Michael Barera, CC BY-SA 4.0 <https://creativecommons.org/licenses/by-sa/4.0>, via Wikimedia Commons

I’m Milton Kent and this is Sports at Large.

That was some wind that blew through over the weekend, one that augurs profound change for years to come.

Oh, you thought we were speaking of the gusts that brought on chilly conditions late Saturday and Sunday?

The cold will disappear soon enough, but the breeze that swept in over the past few days promises to alter American sports for decades.

As of March 1, colleges and universities will be authorized to pay their athletes for their services as well as providing scholarships, room and board.

After years of fighting what seems only natural and commonsense, schools will begin compensating young people for what are, in most cases, the equivalent of part or full-time jobs.

The payment process will actually begin July 1, but schools are already planning how to distribute the revenue.

For instance, at the University of Georgia, the athletic department will reportedly allot 75 percent of the total compensation pool of $20.5 million to football players, who have won two of the last four college football playoffs.

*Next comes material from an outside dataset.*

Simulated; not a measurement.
{"formula": "CaAlAsO", "space_group": "P6_3mc", "property": "phonon spectrum", "method": {"name": "harmonic phonons by finite displacements in r²SCAN", "program": "The DFT code for the forces and phonopy 4.13 for the interpolation, with our own scripts for the force constants and sums", "known_error": "In our tests of r²SCAN on insulators without moments, the highest optical frequency at Γ, without any longitudinal shift, was typically 1.3% from the measured one (91 crystals) and the entropy at 298 K 1.2% (62), with nine in ten within about 6 and 4%, but one soft polar mode was 30% too low."}, "notes": ["The force constants are from frozen waves at 8 distinct wavevectors, on a superlattice that is at least 15 Å across.", "The LO–TO splitting is from Born charges and ε∞ found by perturbation theory with r²SCAN.", "The sums over the modes are given whether or not the crystal survives to each temperature, and leave out anharmonicity and thermal expansion.", "An instability between the calculated wavevectors could be missed, as could a weak one to a uniform strain.", "The Debye temperature is that of a Debye spectrum with the same mean frequency, and can lie far from the usual one, which rests on the sound waves.", "The dispersion's lines are in the reciprocal axes of the conventional cell, and run from Γ up to the wave that doubles the primitive cell. A point with * is interpolated, which is least sure for the lowest branches, and can make a real mode imaginary. At ζ = 0 the longitudinal modes have their shift for that direction.", "The remaining notes are on the crystal's structure and ground state.", "The gap in r²SCAN is typically 20 to 30% too narrow, by our tests."], "structure": {"cell": {"a": 3.898, "c": 11.277}, "sites": [["Ca", "2b", "1/3", "2/3", 0], ["Al", "2a", 0, 0, 0.2195], ["As", "2b", "1/3", "2/3", 0.3025], ["O", "2a", 0, 0, 0.0642]], "relaxed_in": "r²SCAN", "starting_structure": "a calculated one from the Alexandria database"}, "values": {"has_imaginary_modes": false, "highest_frequency_cm-1": 795, "optical_frequencies_at_gamma_cm-1": [77, 77, 122, 122, 130, 144, 144, 176, 197, 304, 304, 305, 305, 320, 335, 358, 358, 361, 361, 729, 795], "frequencies_at_zone_boundary_cm-1": {"A": [50, 50, 50, 50, 82, 82, 136, 136, 136, 136, 219, 219, 305, 305, 305, 305, 337, 337, 359, 359, 359, 359, 795, 795], "M": [94, 98, 101, 124, 131, 154, 163, 176, 181, 184, 230, 241, 295, 298, 319, 321, 323, 338, 345, 347, 415, 438, 711, 716], "L": [97, 97, 110, 110, 145, 145, 170, 170, 183, 183, 235, 235, 296, 296, 319, 319, 330, 330, 346, 346, 429, 429, 714, 714]}, "dispersion_cm-1": {"(ζ, 0, 0)": {"ζ = 0": [0, 0, 0, 77, 77, 122, 122, 130, 144, 152, 176, 197, 304, 305, 305, 312, 320, 335, 358, 361, 361, 452, 729, 795], "ζ = 1/8*": [43, 44, 77, 84, 96, 113, 130, 148, 151, 163, 174, 188, 302, 305, 310, 312, 319, 323, 353, 359, 386, 453, 726, 772], "ζ = 1/4": [74, 87, 96, 97, 114, 134, 146, 160, 171, 184, 185, 197, 299, 302, 306, 313, 324, 332, 348, 351, 401, 455, 719, 736], "ζ = 3/8*": [89, 93, 102, 121, 123, 142, 158, 172, 180, 197, 216, 223, 296, 299, 312, 320, 322, 337, 343, 350, 408, 449, 713, 719], "ζ = 1/2": [94, 98, 101, 124, 131, 154, 163, 176, 181, 184, 230, 241, 295, 298, 319, 321, 323, 338, 345, 347, 415, 438, 711, 716]}, "(ζ, ζ, 0)": {"ζ = 0": [0, 0, 0, 77, 77, 122, 122, 130, 144, 152, 176, 197, 304, 305, 305, 312, 320, 335, 358, 361, 361, 452, 729, 795], "ζ = 1/6*": [89, 98, 100, 113, 115, 133, 160, 168, 170, 189, 190, 200, 300, 301, 308, 311, 323, 330, 355, 356, 398, 446, 716, 728], "ζ = 1/4": [92, 121, 128, 135, 138, 144, 172, 178, 191, 199, 216, 216, 301, 301, 315, 316, 318, 324, 356, 356, 396, 423, 710, 714], "ζ = 1/3*": [106, 106, 141, 150, 150, 166, 166, 166, 212, 212, 213, 218, 305, 305, 312, 315, 315, 321, 353, 353, 402, 402, 708, 711], "ζ = 1/2": [94, 98, 101, 124, 131, 154, 163, 176, 181, 184, 230, 241, 295, 298, 319, 321, 323, 338, 345, 347, 415, 438, 711, 716]}, "(0, 0, ζ)": {"ζ = 0": [0, 0, 0, 77, 77, 122, 122, 130, 144, 144, 197, 232, 304, 304, 305, 305, 335, 339, 358, 358, 361, 361, 794, 795], "ζ = 1/8*": [13, 13, 21, 75, 75, 123, 123, 125, 144, 144, 199, 231, 304, 304, 305, 305, 335, 339, 358, 358, 361, 361, 795, 795], "ζ = 1/4*": [26, 26, 42, 69, 69, 114, 127, 127, 142, 142, 205, 229, 305, 305, 305, 305, 335, 339, 358, 358, 360, 360, 795, 795], "ζ = 3/8*": [38, 38, 60, 60, 62, 99, 131, 131, 139, 139, 213, 225, 305, 305, 305, 305, 336, 338, 359, 359, 360, 360, 795, 795], "ζ = 1/2": [50, 50, 50, 50, 82, 82, 136, 136, 136, 136, 219, 219, 305, 305, 305, 305, 337, 337, 359, 359, 359, 359, 795, 795]}}, "density_of_states": {"bin_width_cm-1": 40, "percent_of_modes": [0, 2, 13, 13, 16, 6, 0, 17, 16, 1, 6, 1, 0, 0, 0, 0, 0, 5, 2, 0]}, "mean_frequency_cm-1": 277, "mean_frequency_by_element_cm-1": {"Ca": 186, "Al": 356, "As": 171, "O": 393}, "debye_temperature_of_the_mean_frequency_K": 531, "widest_gap_cm-1": 253, "branch_groups": [{"branches": 12, "range_cm-1": [0, 241], "kinetic_energy_percent": {"Ca": 44, "As": 41}}, {"branches": 10, "range_cm-1": [295, 455], "kinetic_energy_percent": {"Al": 41, "O": 40, "As": 11}}, {"branches": 2, "range_cm-1": [708, 795], "kinetic_energy_percent": {"O": 64, "Al": 36}}], "zero_point_energy_meV_per_atom": 51.4, "vibrational_free_energy_meV_per_atom": {"50 K": 51, "100 K": 49, "200 K": 37, "298 K": 16, "600 K": -87, "1000 K": -281}, "vibrational_entropy_J_per_K_mol_atoms": {"50 K": 1.6, "100 K": 6.4, "200 K": 16.5, "298 K": 24.3, "600 K": 40.1, "1000 K": 52.5}, "isochoric_heat_capacity_J_per_K_mol_atoms": {"50 K": 3.9, "100 K": 10.6, "200 K": 18.0, "298 K": 21.1, "600 K": 23.8, "1000 K": 24.5}, "isochoric_specific_heat_at_298_K_J_per_g_K": 0.533, "mean_on_site_force_constant_N_per_m": {"Ca": 93, "Al": 245, "As": 162, "O": 178}, "rms_displacement_along_one_axis_at_298_K_Å": {"Ca": 0.092, "Al": 0.083, "As": 0.082, "O": 0.092}, "rms_displacement_along_one_axis_at_0_K_Å": {"Ca": 0.051, "Al": 0.049, "As": 0.041, "O": 0.059}, "rms_displacement_by_axis_at_298_K_Å": {"Ca": {"c": 0.101, "perpendicular to c": 0.087}, "Al": {"c": 0.08, "perpendicular to c": 0.084}, "As": {"c": 0.09, "perpendicular to c": 0.077}, "O": {"c": 0.081, "perpendicular to c": 0.096}}}, "ground_state": {"method": "r²SCAN", "program": "dft", "energy_above_hull_meV_per_atom": 44, "magnetic_order": "none"}, "notes_on_the_results": {"notes": ["The optical frequencies at Γ are without the shift of the longitudinal modes, which takes none above the highest.", "The zone's boundary is listed only where a wave doubles the cell. The softest mode there has 50% of its kinetic energy on As, 23% on Ca and 18% on Al, and moves the atoms mostly perpendicular to c."]}, "run_times": {"this_property": ["r²SCAN single point, 9 runs (8 atoms, 192 k-points): 12 to 24 s each on 4 vCPUs (AMD EPYC), summing to 3.1 min.", "r²SCAN single point, 51 runs: from 10 s (16 atoms, 96 k-points) to 33 s (32 atoms, 48 k-points) on 16 vCPUs, summing to 18 min.", "r²SCAN DFPT permittivity and Born charges with their ground state (8 atoms, 147 k-points, 484-point k-mesh for the density and further k-points of its own for the field's response): 70 s on 4 vCPUs (AMD EPYC).", "phonopy, phonon spectrum and thermal properties from given force constants (8 atoms): 2 s on 4 vCPUs (AMD EPYC).", "phonopy, phonon density of states from given force constants (8 atoms): 2 s on 4 vCPUs (AMD EPYC).", "phonopy, phonon dispersion from given force constants (8 atoms): 1 s on 4 vCPUs (AMD EPYC).", "Together these used 5.1 vCPU-hours."]}}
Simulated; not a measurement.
{"formula": "Rh2Te2IBr", "space_group": "Cm", "property": "refractive index and optical absorption", "method": {"name": "r²SCAN+rVV10 by independent particles, moved to HSE06's gap, without excitons, local fields, phonons or spin–orbit coupling", "program": "dft", "known_error": "In our tests on 54 crystals with direct gaps over 1.2 eV, it missed the refractive index measured below the gap by 3% on average, while Abbe numbers were about a quarter too high, and absorption near the edge was often only half the measured."}, "notes": ["Local fields would lower the index and the absorption most for light polarised perpendicular to its layers. In our tests on four layered semiconductors, that index less the one within the layers was 0.2 to 0.6 too high, so a large birefringence may be half the real one, and a small one many times too small or of the wrong sign. If p, d or f levels of Te and I form a band edge, spin–orbit coupling mixes them, which can brighten a weak or forbidden transition, though not one that parity forbids, and can shrink the spread between polarisations.", "The onsets share the error of HSE06's gap. In our tests on 13 compounds of Ru, Rh or Os without moments, to which it gave under 2.3 eV, HSE06's gap was always wider than the measured one, by 0.35 eV on average.", "Coordinates of k are in the reciprocal axes of the conventional cell.", "The remaining notes are on the crystal's structure and ground state.", "With spin–orbit coupling a gap in r²SCAN+rVV10 is usually too narrow, so it needn't be nearer the real one than the gap without."], "caution": "Some of these results are doubtful; see the notes after them.", "values": {"refractive_index_at_long_wavelengths": 3.45, "electronic_permittivity": 11.9, "refractive_index_at_589_nm": 4.46, "refractive_index_at_589_nm_by_polarisation": {"nearly perpendicular to the bc plane": 3.77, "at 9° from c": 4.65, "along b": 4.94}, "birefringence_at_long_wavelengths": 0.486, "birefringence_at_589_nm": 1.171, "abbe_number": null, "onset_of_direct_absorption_at_1_per_μm_eV": 1.43, "onset_above_band_gap_eV": 0.23, "onset_of_direct_absorption_at_10_per_μm_eV": 1.83, "direct_absorption_at_589_nm_per_μm": 26, "efficiency_of_an_ideal_solar_cell_0.5_μm_thick_by_direct_absorption_percent": 27.3}, "structure": {"cell": {"a": 14.212, "b": 3.803, "c": 6.88, "beta": 121.04}, "sites": [["Rh", "2a", 0, 0, 0], ["Rh", "2a", 0.5003, 0, 0.4924], ["Te", "2a", 0.1064, 0, 0.4357], ["Te", "2a", 0.3904, 0, 0.051], ["I", "2a", 0.6288, 0, 0.9579], ["Br", "2a", 0.8819, 0, 0.5456]], "relaxed_in": "r²SCAN+rVV10", "starting_structure": "a calculated one from the Open Quantum Materials Database"}, "ground_state": {"method": "r²SCAN+rVV10", "program": "dft", "energy_above_hull_meV_per_atom": 9, "magnetic_order": "none"}, "notes_on_the_results": {"notes": ["Every transition is moved up by 0.57 eV, which makes the least direct gap 1.24 eV, as in HSE06. The band gap in HSE06 is 1.20 eV, and without phonons nothing is absorbed between the two.", "The transition across r²SCAN+rVV10's least direct gap, at the zone-boundary point k = (0, 0, 0.5), is weak: its Kane energy 2|p|²/m is 0.19 eV, as a mean over polarisations. The first transition at that point whose mean Kane energy is 1 eV or more lies 1.00 eV higher.", "Some polarisation reaches 1 per μm at 1.41 eV, and at 1.50 eV all of them do, a spread of 0.09 eV. The first polarisation lies at 12° from c and the last along b, 90° apart.", "Up to 8 eV, the mean ε₂, smoothed by 0.1 eV, has peaks of 15 at 2.6 eV and 5.7 at 6.6 eV.", "Light of 589 nm lies above the direct gap, so the index there is the real part of a complex one, which we haven't tested and which can change fast with the wavelength. The mean index doesn't rise from 656 nm to 486, where it is 4.59 and 3.87, so it has no Abbe number.", "Sunlight (AM1.5G) offers 39.9 mA/cm² above the band gap of 1.20 eV, of which a film 500 nm thick on a mirror, with no reflection at its front, absorbs 32.8. With only the radiative loss of a perfect absorber with that gap, a film's efficiency would be 27.3%.", "Spin–orbit coupling, which is left out, narrows the least direct gap by 0.15 eV, and may move the onsets by as much.", "The remaining notes are on the crystal's structure and ground state.", "In our tests on compounds of Rh, Ir, Pd, Pt or Au with oxygen or a halogen, so narrow a gap in r²SCAN+rVV10 was typically 45 to 65% narrower than HSE06's, which may itself be too wide."]}, "run_times": {"this_property": ["HSE06 single point with band energies (6 atoms, 108 k-points, bands at 7 k-points): 19 s on 16 vCPUs (AMD EPYC).", "r²SCAN+rVV10 single point with independent-particle optics (6 atoms, 200 k-points, 100-point k-mesh for the optics, 85 bands, k·p interpolation between the k-points): 55 s on 4 vCPUs (AMD EPYC).", "r²SCAN+rVV10 single point with independent-particle optics (6 atoms, 200 k-points, 1 k-point for the optics, 20 empty bands): 40 s on 4 vCPUs (AMD EPYC).", "Together these used 11 vCPU-minutes."]}}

Fifteen percent of the Bulldogs’ booty will go to the men’s basketball team with five percent going to the women’s basketball team. The remaining five percent will be divided among the rest of the school’s athletes.

The allocation formula is likely to vary from school to school, but the athletes who play the sports that generate the most revenue, meaning men who are football and basketball players are almost certain to get the most money.

As we told you recently, officials in former President Biden’s Education Department had advised that payments from schools might be subject to Title IX regulations.

Those require educational institutions that receive federal funding to commit money and opportunities in proportion to enrollment by gender. That would mean a much more equally divided distribution between men’s and women’s teams.

However, not long after taking office, the Trump administration has reversed that advisement, essentially giving schools permission to do what Georgia is doing, namely give male athletes the lion’s share of revenue.

Oddly enough, while scholarships are likely to increase at most schools, the actual number of athletes who are on the individual teams will decrease. Georgia, for instance, will add 100 scholarship athletes, while cutting the overall number of athletes by 75.

Undoubtedly, there will be those who will rail about the propriety of paying college athletes. They’ll say that bastions of higher learning should be just that, and that the sanctity of amateurism must be preserved.

For years, those people had a champion in Walter Byers, the first executive director of the NCAA, who ruled the college athletics governing body with an iron fist for 37 years.

Under Byers, the NCAA coined the term student-athlete as a means to defend the concept of amateurism in college sports.

Eventually, however, Byers came to see the flaw in his logic, that colleges and universities, which collect billions in revenues on the backs of athletes, couldn’t continue to deny them some of that largesse.

Byers eventually felt the winds of change and, as of July 1, everyone else associated with college sports will too.